• _DOCUMENT SEGMENT_

Distributed Transactions and Two-Phase Commit

LESSON

Consistency and Replication

024 30 min advanced

Day 423: Distributed Transactions and Two-Phase Commit

The core idea: Two-phase commit lets one logical transaction span multiple shards by separating "can you commit?" from "commit now," but that atomic outcome costs durable coordination, held locks, and blocking whenever the coordinator cannot finish the decision.

Today's "Aha!" Moment

In 06.md, Harbor Point learned how to move shard ownership without creating two writers for the same bucket. That solved the placement problem. It did not solve the business-operation problem. A reservation for CA-MUNI-77 still has to do two writes that live on different shards: decrement available inventory on bucket CA/3, and increment the desk's aggregate exposure on shard GLOBAL-RISK. If only one write lands, the platform either oversells inventory or rejects later trades against a risk number that never actually became true.

The tempting implementation is "write shard A, then write shard B, and retry if the second call fails." That is not atomicity. It is wishful sequencing. Once Harbor Point commits the first write, the system has already exposed a partial outcome that other readers and writers can build on. Retries help with transient communication failures, but they do not erase the fact that one shard may already have committed durable state while another has not.

Two-phase commit changes the shape of the problem. The important event is not the final COMMIT message. The important event is that each participant durably records a prepared state saying, in effect, "I have validated this transaction, reserved the resources it touches, and I promise not to contradict this outcome unless I later hear the global decision." The coordinator only announces COMMIT after every participant has made that promise. That is why 2PC can deliver an all-or-nothing outcome across shards, and also why it can leave the system waiting if the coordinator disappears at exactly the wrong moment.

That trade-off is the bridge to the next lesson, 08.md. When Harbor Point needs strict atomicity inside a tightly controlled data system, 2PC can be the right tool. When the workflow stretches across looser service boundaries or external side effects, the blocking cost becomes the main design constraint and the system usually reaches for sagas or an outbox instead.

Why This Matters

Harbor Point's reservation engine is not doing distributed transactions for elegance. It is doing them because the product exposes invariants that cross shard boundaries. A reservation is valid only if inventory and risk move together. If a trader sees inventory drop but risk not increase, the next decision is made against a lie. If risk increases but inventory does not drop, desks start getting blocked by phantom exposure. In both directions, the bug is not merely technical inconsistency. It changes the trading behavior of the whole platform.

• _EXERCISE REQUIREMENTS_
Decide whether each of these statements agrees with the lesson on two-phase commit above, replying yes or no and quoting the deciding words exactly. 1. Retries undo durable state that one shard has already committed. 2. The coordinator announces COMMIT only once all participants have promised. 3. The exposure of the desk is incremented on the same shard that holds the inventory.

• _PROVIDED MATERIAL_
ML estimates for known or invented materials (not first-principles results)

Formula  Theory  Remark  Elastic modulus [GPa]
non-crystalline silicon zirconium barium oxide (Si0.55Zr0.38Ba0.07O1.93)  ML-r²SCAN+rVV10  a learned potential made the glass  77
non-crystalline Ge-Te-Se (29 at.% Te and 19 at.% Se, balance Ge)  ML-r²SCAN+rVV10  a learned potential made the glass  32
non-crystalline LaSe4  ML-r²SCAN+rVV10  a learned potential made the glass  25
non-crystalline SiC0.033N0.054 (2.412 g/cc)  ML-r²SCAN+rVV10  a learned potential made the glass  126
non-crystalline Te-Ge-Sn (31 at.% Ge and 5 at.% Sn, balance Te)  ML-r²SCAN+rVV10  a learned potential made the glass  24
non-crystalline GeLaBON (18.6 at.% Ge, 15.7 at.% La, 7 at.% B, 32.8 at.% O and 25.8 at.% N)  ML-r²SCAN+rVV10  a learned potential made the glass  80
amorphous Zn60Ga37In3 oxide  ML-r²SCAN+rVV10  a learned potential made the glass  95
non-crystalline titanium lanthanum silicon oxide (Ti0.58La0.27Si0.15O1.865)  ML-r²SCAN+rVV10  a learned potential made the glass  99
non-crystalline titanium phosphorus oxide (Ti0.9P0.1O2.05)  ML-r²SCAN+rVV10  a learned potential made the glass  109
amorphous Ni49Au32Si19  ML-DFT-r2SCAN  a learned potential made the glass; the modulus is about 15% above a fully relaxed glass's  87
amorphous Si74Ga26 oxide  ML-r²SCAN+rVV10  a learned potential made the glass  63
non-crystalline indium zinc hafnium oxide (In0.55Zn0.32Hf0.13O1.405)  ML-r²SCAN+rVV10  a learned potential made the glass  108
amorphous La94Al6 oxynitride with 25% N  ML-r²SCAN+rVV10  a learned potential made the glass  72
a-Zr-Nb-Ti (29 at.% Nb and 10 at.% Ti, balance Zr)  ML-DFT-r2SCAN  a learned potential made the glass; the modulus is about 15% above a fully relaxed glass's  69
amorphous Zr73Co27 oxide  ML-r²SCAN+rVV10  a learned potential made the glass  132
amorphous Ca33Si27Ni24Ta16 oxide  ML-r²SCAN+rVV10  a learned potential made the glass  80
non-crystalline AlSrON (42.4 at.% Al, 1.3 at.% Sr, 38.8 at.% O and 17.4 at.% N)  ML-r²SCAN+rVV10  a learned potential made the glass  178
amorphous Si41Al38Hf21 oxide  ML-r²SCAN+rVV10  a learned potential made the glass  101
a-Fe-P-Ti-B (13 at.% P, 12 at.% Ti and 7 at.% B, balance Fe)  ML-DFT-r2SCAN  a learned potential made the glass; the modulus is about 15% above a fully relaxed glass's  146
non-crystalline silicon boron phosphorus oxide (Si0.54B0.26P0.2O1.97)  ML-r²SCAN+rVV10  a learned potential made the glass  51
amorphous Sn61S26In13 oxide  ML-r²SCAN+rVV10  a learned potential made the glass  88
non-crystalline Sb-Se-Te (28 at.% Se and 25 at.% Te, balance Sb)  ML-r²SCAN+rVV10  a learned potential made the glass  21
non-crystalline Si-Ta-H-O (21 at.% Ta, 18 at.% H and 6 at.% O, balance Si, 2.374 g/cc)  ML-r²SCAN+rVV10  a learned potential made the glass  129
a-W-Al-Ni (25 at.% Al and 5 at.% Ni, balance W)  ML-DFT-r2SCAN  a learned potential made the glass; the modulus is about 15% above a fully relaxed glass's  205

• _WRITTEN ANSWER_
1. No: "they do not erase the fact that one shard may already have committed durable state while another has not."
2. Yes: "The coordinator only announces COMMIT after every participant has made that promise."
3. No: "two writes that live on different shards: decrement available inventory on bucket CA/3, and increment the desk's aggregate exposure on shard GLOBAL-RISK."